### Task
If a line in the data holds "code", copy that line out in full.

### Given data
★ ★ ★ ★ ★

LaPtAuIn (R3m)

This crystal was derived from SrPtAuIn (R3m) by replacing Sr by La.

Structure relaxed by r2SCAN in our DFT code. Relaxed separately: PBEsol (our DFT code).

Computing times, on virtual CPUs of a shared AMD EPYC server
Method | k-points | One run
r2SCAN (our DFT code) | 11×11×11 | 69 s on 1 CPU
PBEsol (our DFT code) | 11×11×11 | 60 s on 1 CPU
r2SCAN+SOC (our DFT code) | 11×11×11 | 87 s on 2 CPUs
r2SCAN-L (VASP) | 11×11×11 | not given
HSE06 (our DFT code) | 9×9×9 | 37 s on 8 CPUs
One run is the wall time to compute the 4-atom cell from scratch, at fixed geometry with those k-points, plus any analysis of its bands, orbitals and charges, which differs between methods.

The plasma energy is the unscreened one, from the bands' slopes on the Fermi surface, which was sampled on a fine grid of its own, and not on the k-mesh. It is not the plasmon's energy, which is shifted by transitions between bands. Among metals that have been measured, Drude fits to optical data mostly come within 10% of such values for simple and noble metals. They are up to about 40% lower for transition metals and their compounds, and lower still for strongly correlated ones. The mean over directions is a root mean square, and can be far from the value in any one direction: here the values in the basal plane and along c differ by a factor of up to 1.5. Spin-orbit coupling can matter with Au and Pt: in tests on metals with 5d elements, it lowered the plasma energy by 5% typically and 17% at most. The product ρλ of resistivity and mean free path follows from the Fermi surface alone, which was sampled on a fine grid of its own, and not on the k-mesh. It assumes one mean free path λ for all electrons, and gives neither ρ nor λ by itself. The smaller it is, the less resistivity a thin film's or wire's surfaces add. As a guide to real films it is rough: among metals that have been measured, fits to resistivity against thickness match it for some, and are larger for most, at times tenfold. The mean over directions is a harmonic one, and can be far from the value in any one direction: here the values in the basal plane and along c differ by a factor of up to 1.9. Spin-orbit coupling can matter with Au and Pt: in tests on W and Pt, it raised ρλ by 10 to 25%.

{"space_group": "R3m (No. 160, hexagonal axes)", "abc_angstrom": [4.735, 4.735, 14.348], "angles": [90, 90, 120], "sites": [["La", "3a", 0, 0, 0.0006], ["In", "3a", 0, 0, 0.5218], ["Pt", "3a", 0, 0, 0.2096], ["Au", "3a", 0, 0, 0.779]]}

Formation energy (eV/atom): r2SCAN gives −0.872, PBEsol gives −0.755
Volume per atom (Å³): r2SCAN gives 23.21, PBEsol gives 22.42
Drude plasma energy (mean over directions), in eV: r2SCAN gives 5.24, PBEsol gives 5.29
Resistivity times mean free path, ρλ (mean over directions), in 10⁻¹⁶ Ω m²: r2SCAN gives 13.3, PBEsol gives 12.8

It has no band gap in r2SCAN. It has none in HSE06 either.

At 0 K, PBEsol in the program VASP finds no imaginary vibration at the zone centre.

★ ★ ★ ★ ★

### Written answer
Structure relaxed by r2SCAN in our DFT code. Relaxed separately: PBEsol (our DFT code).
r2SCAN (our DFT code) | 11×11×11 | 69 s on 1 CPU
PBEsol (our DFT code) | 11×11×11 | 60 s on 1 CPU
r2SCAN+SOC (our DFT code) | 11×11×11 | 87 s on 2 CPUs
HSE06 (our DFT code) | 9×9×9 | 37 s on 8 CPUs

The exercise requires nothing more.